To find payable intercompany sales

A

Add accounts receivable for both companies subtracted from the consolidated AR.

31
Q

To find percentage acquired when goodwill is given/not given

A

– Goodwill = purchase price - fair value of net assets acquired

195,000 = 585,000 (purchase price) - x
585,000 - 195,000 = 390,000

To find % acquired: 390,000/1,300,000 (fair value) = 30%

If there’s no goodwill: 585,000 (purchase price) / 1,300,000 (fair value) = 45%

32
Q

Recording investment amount under fair value method

A

The fair value method is used when an investor owns less than 20% of an investee’s common stock and does not exercise significant influence over the investee.

Investment is carried at fair value through net income (FVTNI). Earnings of the investee are not recorded by the investor and dividends received are considered income and does not affect investment account but earnings.

Dividend is a cash receipt and will increase the income account.
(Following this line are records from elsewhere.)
Relaxed structures from a DFT study of S on P's site at the coherent twin boundary on (111) in InP (F-43m); a rotation twin

They can include metastable forms, forms that only their symmetry keeps from distorting, and reference structures, such as a clean host or a free molecule. Many lattices were held, and may come from another functional. Learned potentials proposed many of the starting structures, and made any amorphous part.

A periodic cell with the fault and a point defect at one site (120 In, 119 P and 1 S atoms, charge +1), relaxed in r2SCAN:
240
Lattice="12.6145 -7.283 0 0 14.566 0 0 0 34.3467" pbc="T T T"
P 6.308 -3.642 2.567
P 10.512 -3.642 2.567
P 0 0 2.568
P 4.204 0 2.567
P 8.409 0 2.569
P 2.102 3.641 2.567
P 6.306 3.641 2.567
P 10.512 3.641 2.567
P 0 7.284 2.567
P 4.205 7.283 2.569
P 8.409 7.283 2.567
P 2.102 10.924 2.567
In 8.41 -4.856 3.42
In 2.102 -1.214 3.42
In 6.307 -1.215 3.42
In 10.513 -1.214 3.42
In 0 2.428 3.42
In 4.204 2.427 3.42
In 8.409 2.428 3.42
In 2.102 6.069 3.42
In 6.308 6.068 3.42
In 10.512 6.069 3.42
In 0 9.711 3.42
In 4.205 9.711 3.42
P 8.41 -4.856 5.999
P 2.102 -1.214 5.999
P 6.306 -1.214 5.999
P 10.513 -1.215 5.999
P 0 2.427 5.999
P 4.204 2.427 5.999
P 8.41 2.429 5.999
P 2.101 6.068 5.999
P 6.309 6.069 5.999
P 10.512 6.069 5.999
P 0 9.711 5.999
P 4.205 9.712 5.999
In 10.513 -6.07 6.854
In 4.203 -2.427 6.856
In 8.409 -2.427 6.851
In 2.102 1.213 6.854
In 6.308 1.214 6.851
In 10.512 1.213 6.851
In 0 4.853 6.856
In 4.205 4.856 6.851
In 8.412 4.856 6.856
In 2.103 8.496 6.851
In 6.307 8.497 6.851
In 0 12.139 6.854
P 10.511 -6.069 9.444
P 4.203 -2.426 9.446
P 8.409 -2.426 9.438
P 2.103 1.214 9.444
P 6.309 1.214 9.438
P 10.512 1.212 9.438
P 0 4.853 9.446
P 4.206 4.856 9.438
P 8.412 4.857 9.446
P 2.103 8.495 9.438
P 6.306 8.497 9.438
P 0 12.137 9.444
In 8.406 -4.853 10.284
In 2.1 -1.213 10.289
In 6.308 -1.212 10.288
In 10.51 -1.214 10.288
In 0 2.425 10.289
In 4.208 2.43 10.284
In 8.411 2.426 10.288
In 2.104 6.068 10.288
In 6.307 6.071 10.288
In 10.515 6.07 10.289
In 0 9.706 10.284
In 4.203 9.709 10.288
P 8.404 -4.851 12.865
P 2.113 -1.219 12.884
P 6.31 -1.213 12.869
P 10.512 -1.211 12.869
P 0.001 2.44 12.885
P 4.213 2.432 12.865
P 8.409 2.427 12.869
P 2.104 6.071 12.869
P 6.306 6.07 12.868
P 10.503 6.064 12.885
P 0.001 9.703 12.865
P 4.207 9.71 12.869
In 0 0 13.638
In 6.303 -3.638 13.726
In 10.497 -3.635 13.717
In 4.217 0.011 13.717
In 8.41 0.001 13.726
In 2.119 3.647 13.717
In 6.313 3.645 13.726
In 10.516 3.626 13.717
In 0.001 7.277 13.726
In 4.205 7.283 13.726
In 8.398 7.294 13.717
In 2.1 10.909 13.717
P 6.315 -3.645 16.303
P 10.528 -3.637 16.295
S 0.001 0.001 16.307
P 4.202 -0.015 16.295
P 8.41 0 16.304
P 2.089 3.646 16.295
P 6.302 3.638 16.303
P 10.502 3.653 16.295
P 0.001 7.291 16.303
P 4.206 7.283 16.304
P 8.415 7.269 16.295
P 2.114 10.935 16.295
In 10.441 -6.027 17.197
In 4.22 -2.436 17.182
In 8.411 -2.427 17.172
In 6.308 1.213 17.172
In 10.512 1.215 17.172
In 2.175 1.256 17.198
In 8.396 4.848 17.182
In 0.001 4.872 17.181
In 4.205 4.856 17.172
In 2.104 8.497 17.172
In 6.308 8.496 17.172
In 0.001 12.054 17.198
P 10.528 -6.077 19.747
P 4.213 -2.432 19.747
P 8.416 -2.428 19.741
P 2.089 1.206 19.747
P 6.304 1.21 19.741
P 10.511 1.22 19.741
P 0.001 4.865 19.747
P 4.2 4.854 19.741
P 8.403 4.851 19.747
P 2.105 8.502 19.741
P 6.312 8.493 19.741
P 0.001 12.156 19.748
In 8.409 -4.854 20.605
In 2.119 -1.222 20.616
In 6.314 -1.215 20.611
In 10.511 -1.207 20.611
In 0.001 2.446 20.616
In 4.207 2.429 20.605
In 8.406 2.423 20.611
In 2.105 6.076 20.611
In 6.301 6.068 20.611
In 10.497 6.061 20.616
In 0.001 9.709 20.605
In 4.21 9.706 20.611
P 8.415 -4.858 23.172
P 2.103 -1.214 23.179
P 6.31 -1.215 23.177
P 10.512 -1.211 23.177
P 0 2.428 23.179
P 4.2 2.425 23.172
P 8.408 2.426 23.177
P 2.103 6.072 23.177
P 6.305 6.068 23.177
P 10.512 6.069 23.179
P 0 9.716 23.172
P 4.207 9.71 23.177
In 6.311 -3.643 24.042
In 10.512 -3.639 24.045
In 0 0 24.045
In 4.208 -0.001 24.045
In 8.41 0 24.047
In 2.103 3.645 24.045
In 6.304 3.64 24.042
In 10.51 3.64 24.045
In 0 7.287 24.042
In 4.205 7.283 24.047
In 8.407 7.282 24.045
In 2.105 10.923 24.045
P 6.309 -3.642 26.618
P 10.512 -3.641 26.62
P 0 0 26.62
P 4.205 -0.001 26.62
P 8.41 0 26.622
P 2.102 3.642 26.62
P 6.306 3.641 26.618
P 10.511 3.641 26.62
P 0 7.285 26.618
P 4.205 7.283 26.622
P 8.409 7.283 26.62
P 2.103 10.924 26.62
In 8.41 -4.856 27.48
In 2.102 -1.214 27.479
In 6.308 -1.215 27.479
In 10.513 -1.213 27.479
In 0 2.428 27.479
In 4.205 2.427 27.48
In 8.408 2.428 27.479
In 2.101 6.07 27.479
In 6.307 6.068 27.479
In 10.512 6.069 27.479
In 0 9.711 27.48
In 4.206 9.711 27.479
P 8.409 -4.856 30.051
P 2.102 -1.214 30.05
P 6.307 -1.214 30.05
P 10.512 -1.214 30.05
P 0 2.428 30.05
P 4.204 2.427 30.051
P 8.409 2.428 30.05
P 2.102 6.069 30.05
P 6.307 6.068 30.05
P 10.512 6.069 30.05
P 0 9.711 30.051
P 4.205 9.711 30.05
In 10.512 -6.069 30.908
In 4.205 -2.428 30.909
In 8.41 -2.428 30.908
In 2.102 1.214 30.908
In 6.307 1.213 30.908
In 10.511 1.214 30.908
In 0 4.855 30.909
In 4.204 4.855 30.908
In 8.409 4.855 30.909
In 2.102 8.497 30.908
In 6.307 8.496 30.908
In 0 12.138 30.908
P 10.512 -6.069 33.482
P 4.205 -2.428 33.483
P 8.41 -2.428 33.482
P 2.102 1.214 33.482
P 6.307 1.213 33.482
P 10.511 1.214 33.482
P -0.001 4.855 33.482
P 4.204 4.855 33.482
P 8.409 4.855 33.482
P 2.102 8.497 33.482
P 6.307 8.496 33.482
P -0.001 12.138 33.482
In 6.307 -3.642 34.337
In 10.512 -3.642 34.338
In 0 0 34.338
In 4.204 0 34.338
In 8.409 0 34.339
In 2.102 3.641 34.338
In 6.306 3.641 34.337
In 10.512 3.641 34.338
In 0 7.283 34.337
In 4.205 7.283 34.338
In 8.409 7.283 34.338
In 2.102 10.924 34.338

2 for 1 stock split does not increase investment account. Number of shares will double and the cost per share is halved but there’s not change to the investment amount.

33
Q

Accounting for partnership withdrawal or dissolution or admission

A

Bonus method: increases or decreases individual partner accounts without changing total net assets of the partnership

Goodwill method: Increases the individual partner accounts and changes the total net assets of the partnership

so net assets don’t change under bonus method but changes under goodwill method.

34
Q

Partnership contributions

A

Assets contributed to a partnership are valued at fair market value of the assets, net of any liabilities.

partners agreeing to share profits equally doesn’t affect their partnership capital accounts from contribution of assets.

35
Q

To calculate initial capital balance

A

Partner that contributed less money gets goodwill allocated to them using the following process if they agree each partner has an equal initial capital balance.

— calculate implied value of the partnership

Implied value= partner that paid the most.
Contribution x2 if there are two partners.

calculate goodwill:
Goodwill = implied value - total partner contributions

Partner’s initial capital balance = cash contribution + goodwill.

Upon the formation of a partnership, tangible assets (inventory and real estate) would be recorded at fair market value at the date of the investment.

36
Q

Bonus method

A

– when the purchase price is more or less than the book value of the net capital account

– If interest is less than the amount contributed, bonus to old partners

– If interest is more than the amount contributed, bonus to new partner.

Under the bonus method, any premium paid to the retiring partner is allocated to the remaining partners’ accounts, based on the profit and loss ratios of the remaining partners

37
Q

When calculating partnership capital account for the year

A

– subtract the partner’s total interest from the profit.